§ **What the exercise asks**: Below are several entries. Transcribe exactly those lines that fall from the one with "- triclinic SrCuO4" through the one with "at 400 °C 7.7", end lines included.

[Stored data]
Computed values

- HfSn3Te4 (I4mm): r2SCAN+rVV10 mean atomic volume 30.5 A^3/atom
- orthorhombic ordered Mg0.2Hg0.8S0.6Se0.4 (F222): HSE mean atomic volume 26.8 A^3/atom
- tetragonal Ti3WFe2 (P4/mmm): r²SCAN mean atomic volume 13.9 A^3/atom
- orthorhombic HfCoAl2 (Cmcm): GGA-PBEsol mean atomic volume 15.1 A^3/atom
- tetragonal TiNi6Al (P4/mmm): PET-OMat-S (machine-learned potential) mean atomic volume 11.4 A^3/atom
- UPt3 (P63/mmc): DFT-LDA mean atomic volume 16.9 A^3/atom; vs measured: volume = 17.62 Å³/atom (diffraction)
- monoclinic Nb2Mo3Se10 (Cm): r2SCAN+D3(BJ) mean atomic volume 20.9 A^3/atom
- rhombohedral La3Pd2Ag (R-3c): GGA-PBEsol mean atomic volume 27.4 A^3/atom
- 3C-germanium carbide: PET-OMAD-S (machine-learned potential) mean atomic volume 11.9 A^3/atom
- hexagonal Sc3IrRh2Sn3 (P-62m): PET-OMAD-S (machine-learned potential) mean atomic volume 18.4 A^3/atom
- tetragonal Cu4MnSe4 (I-42m): r²SCAN mean atomic volume 19.4 A^3/atom
- tetragonal Fe2IrAl3 (P4/mmm): r²SCAN mean atomic volume 12.2 A^3/atom
- tetragonal V4WRu (P4/mmm): GGA-PBEsol mean atomic volume 13.4 A^3/atom
- cubic UPt5 (F-43m): GGA-PBEsol mean atomic volume 16.8 A^3/atom
- Li2CdSiSe4 (I-42m): SCAN mean atomic volume 23.8 A^3/atom
- Ga3AlP3As (Pmm2): HSE mean atomic volume 21.0 A^3/atom
- HfNi2As2 (P-3m1): r²SCAN mean atomic volume 15.8 A^3/atom
- triclinic CaMgHg2As2 (P1): r²SCAN mean atomic volume 24.8 A^3/atom
- tetragonal Pt2Ni3Al5 (P4/mmm): PET-OMAD-S (machine-learned potential) mean atomic volume 12.8 A^3/atom
- orthorhombic Zr3AuC (Cmcm): r²SCAN mean atomic volume 18.1 A^3/atom
- tetragonal Cs2SbOF5 (I4mm): HSE mean atomic volume 22.9 A^3/atom
- orthorhombic MnFeCo4Ni4 (Pmm2): GGA-PBEsol (remark: doubtful) mean atomic volume 10.4 A^3/atom
- AgAuSn2Sb2 (P-4m2): r²SCAN mean atomic volume 26.3 A^3/atom
- triclinic SrCuO4 (P-1): HSE mean atomic volume 13.2 A^3/atom
- TaNbRu3 (Cmcm): GGA-PBEsol mean atomic volume 15.3 A^3/atom
- tetragonal La2Rh2Pd (P4/mbm): PET-MAD-S 1.6 (machine-learned potential) mean atomic volume 21.3 A^3/atom
- tetragonal TiTaCu (P4/nmm): GGA-PBEsol mean atomic volume 15.1 A^3/atom
- monoclinic PdV2S2Se4 (C2/m): r2SCAN+rVV10 mean atomic volume 19.3 A^3/atom
- LaScC (Pmmn): r²SCAN mean atomic volume 23.3 A^3/atom
- Cs2K2SnGeF12 (C2): SevenNet-l3i5 (machine-learned potential) mean atomic volume 23.1 A^3/atom
- monoclinic Cs2Tl3I5 (C2/m): PET-MAD-S 1.6+D3(BJ) (machine-learned potential) mean atomic volume 48.0 A^3/atom
- TiSnS4 (Imma): r²SCAN mean atomic volume 21.9 A^3/atom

DFT results

* TiN(111), with a full layer of NH in the places of the next N, reaction N-H* + Hf(NMe2)4 → N-Hf(NMe2)3* + HNMe2 (first ligand exchange), cell cross-section 0.93 nm² parallel to the surface: transition-state theory on rev-vdW-DF2//r²SCAN+rVV10 (remark: r2SCAN+rVV10 missed its lab check on barriers; crowded by its periodic images) common logarithm of the rate constant in s⁻¹ for the adsorbed reactant to cross the barrier at 100 °C 3.6, common logarithm of the rate constant in s⁻¹ for the adsorbed reactant to cross the barrier at 200 °C 5.6, common logarithm of the rate constant in s⁻¹ for the adsorbed reactant to cross the barrier at 300 °C 6.8, common logarithm of the rate constant in s⁻¹ for the adsorbed reactant to cross the barrier at 400 °C 7.7
* an N vacancy near the interface of Si3N4 on Si(111), 3.6 Å into the amorphous Si3N4 from interface 2, at a site bonded to 3 Si: TASK (remark: one site in one model; a metastable level in HSE06; the glass itself may hold the carrier; the carrier is trapped on other atoms nearby; not converged with the cell's size; the same calculation in HSE06 missed its lab check) defect level (0/-1) above E_V of silicon 0.79 eV
* O dangling bond (backed by one Si) near the interface of SiO2 on Si(110), 5.8 Å into the amorphous SiO₂ from interface 1, E_F at the VBM of Si, vs. H₂ molecules: HISS (remark: one site in one model; not checked against measurements) E^f (q = 0), H-passivated site as reference 3.24 eV, E^f (q = -1), H-passivated site as reference 3.10 eV
* surface decomposition of AlF₂* to AlF* + F* on the Al termination of Al₃Ta(110): r²SCAN+rVV10//rev-vdW-DF2 (remark: this method puts whole depositions too far uphill) Δ_rE for separately adsorbed species 0.87 eV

First-principles data

Ge substituting for Ga (site 3 of 3) in In5Ga3Sb8 (P1) (1 in 6) was studied in SCAN+rVV10 (remark: doubtful: it includes the strain energy of another functional's geometry), where its substitution energy equals 0.9 eV.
Computed values

crystal  space group  method  calculated direct gap E_g^dir [eV]  D_calc [g/cm³]
cesium sodium cobalt iodide CsNaCoI₄  No. 82  DFT-HSE06  3.88  3.60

DFT results

Q: What does r2SCAN give for the (001) facet of tetragonal MnGa2Se4 (manganese gallium selenide) (I-4, #82) (top layer half a layer of Ga, then 2 Se, from the bulk band edges)?
A: The electron affinity is 3.78 eV.

Task: estimate the HSE06 result for the (010) surface of GeB3 (Imma) (ending in half a plane of Ge over Ge, from the bulk band edges).
Answer: electron affinity 3.36 eV

Task: estimate the HSE06 result for the (001) facet of monoclinic La5 N1 O2 S4 (C2/m, #12) (top layer half a layer of S, then S and La, from the bulk band edges).
Answer: electron affinity 3.68 eV

Task: estimate the HSE06 result for the (10-14) facet of rhombohedral NaTmS2 (sodium thulium sulfide) (R-3m, #166) (top layer S, then NaTm, from the bulk band edges) (remark: 4f levels left out).
Answer: electron affinity 2.56 eV

Task: estimate the HSE06 result for the (201) facet of monoclinic Sr2AgAuO4 (strontium silver gold oxide) (C2/m, #12) (top layer O, then Sr2AgAuO2, from the bulk band edges).
Answer: electron affinity 2.28 eV

Task: estimate the r²SCAN+rVV10 result for the (001) facet of tetragonal Ag2 Hg1 Si1 Te4 (I-42m, #121) (top layer half a layer of Ag, then 2 Te, from the bulk band edges).
Answer: electron affinity 4.53 eV

Task: estimate the HSE06 result for the (100) surface of KLiYF5 (P21/c) (ending in KF over F, from the bulk band edges).
Answer: electron affinity -0.23 eV

Task: estimate the HSE06 result for the (110) facet of tetragonal In2 S2 Te1 (I4_1md, #109) (top layer In, then half a layer of S and Te, from the bulk band edges).
Answer: electron affinity 3.57 eV

Task: estimate the HSE06 result for the (010) surface of HgZn3S4 (Pmn21) (ending in Zn2S2 over S, from the bulk band edges).
Answer: electron affinity 4.20 eV

Q: What does HSE06 give for the (100) facet of monoclinic BiSc3S6 (bismuth scandium sulfide) (P2_1/m, #11) (top layer S, then Sc, S and S, from the bulk band edges)?
A: The electron affinity is 3.48 eV.

Task: estimate the r2SCAN result for the (112) facet of tetragonal BaMg2F6 (barium magnesium fluoride) (P4/mmm, #123) (top layer Mg, then 2 F, from the bulk band edges).
Answer: electron affinity 0.45 eV

Q: What does r2SCAN give for the (11-1) surface of petedunnite (CaZnSi2O6) (C2/c) (ending in Si over 2 O, from the bulk band edges)?
A: The electron affinity is 2.03 eV.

Within HSE, a strontium dopant on a hafnium site neighboring an yttrium dopant on a hafnium site (SrHf–YHf) in ordered Hf0.5Zr0.5O2 [Pc, no. 7] (alloy in an ordered configuration) (remark: the host may rearrange around Sr_Hf–Y_Hf(+2); the host may rearrange around Sr_Hf(+2)) is found to have a pair binding energy (isolated defects minus complex) for Sr_Hf^•• + Y_Hf^× ⇌ (Sr_Hf-Y_Hf)^•• of 0.23 eV. Within r²SCAN, Si on Hf's site next to interstitial F in monoclinic HfO2 [P21/c] (remark: the host may rearrange around Si_Hf–F_i(0); Si_Hf–F_i can rearrange into a lower defect; the host may rearrange around F_i(0); F_i can rearrange into a lower defect) is found to have a pair binding energy (isolated defects minus complex) for Si_Hf^× + F_i^× ⇌ (Si_Hf-F_i)^× of 0.91 eV. Within PBE0, a boron dopant on a silicon site neighboring a boron dopant on a silicon site (BSi–BSi) in low quartz (SiO2) is found to have a pair binding energy (isolated defects minus complex) for B_Si′ + B_Si^× ⇌ (B_Si-B_Si)′ of 0.67 eV and a pair binding energy (isolated defects minus complex) for B_Si′ + B_Si′ ⇌ (B_Si-B_Si)′′ of -1.37 eV. A boron dopant on an aluminum site neighboring a calcium dopant on an aluminum site (BAl–CaAl) in AlN was studied in HSE, where its pair binding energy (isolated defects minus complex) for Fermi level at the valence band maximum equals 0.38 eV, its pair binding energy (isolated defects minus complex) for Fermi level in the middle of the gap equals 0.37 eV, its pair binding energy (isolated defects minus complex) for Fermi level at the conduction band minimum equals 0.37 eV and its pair binding energy (isolated defects minus complex) for neutral defects equals 0.90 eV.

§ **Task solution**:
- triclinic SrCuO4 (P-1): HSE mean atomic volume 13.2 A^3/atom
- TaNbRu3 (Cmcm): GGA-PBEsol mean atomic volume 15.3 A^3/atom
- tetragonal La2Rh2Pd (P4/mbm): PET-MAD-S 1.6 (machine-learned potential) mean atomic volume 21.3 A^3/atom
- tetragonal TiTaCu (P4/nmm): GGA-PBEsol mean atomic volume 15.1 A^3/atom
- monoclinic PdV2S2Se4 (C2/m): r2SCAN+rVV10 mean atomic volume 19.3 A^3/atom
- LaScC (Pmmn): r²SCAN mean atomic volume 23.3 A^3/atom
- Cs2K2SnGeF12 (C2): SevenNet-l3i5 (machine-learned potential) mean atomic volume 23.1 A^3/atom
- monoclinic Cs2Tl3I5 (C2/m): PET-MAD-S 1.6+D3(BJ) (machine-learned potential) mean atomic volume 48.0 A^3/atom
- TiSnS4 (Imma): r²SCAN mean atomic volume 21.9 A^3/atom

DFT results

* TiN(111), with a full layer of NH in the places of the next N, reaction N-H* + Hf(NMe2)4 → N-Hf(NMe2)3* + HNMe2 (first ligand exchange), cell cross-section 0.93 nm² parallel to the surface: transition-state theory on rev-vdW-DF2//r²SCAN+rVV10 (remark: r2SCAN+rVV10 missed its lab check on barriers; crowded by its periodic images) common logarithm of the rate constant in s⁻¹ for the adsorbed reactant to cross the barrier at 100 °C 3.6, common logarithm of the rate constant in s⁻¹ for the adsorbed reactant to cross the barrier at 200 °C 5.6, common logarithm of the rate constant in s⁻¹ for the adsorbed reactant to cross the barrier at 300 °C 6.8, common logarithm of the rate constant in s⁻¹ for the adsorbed reactant to cross the barrier at 400 °C 7.7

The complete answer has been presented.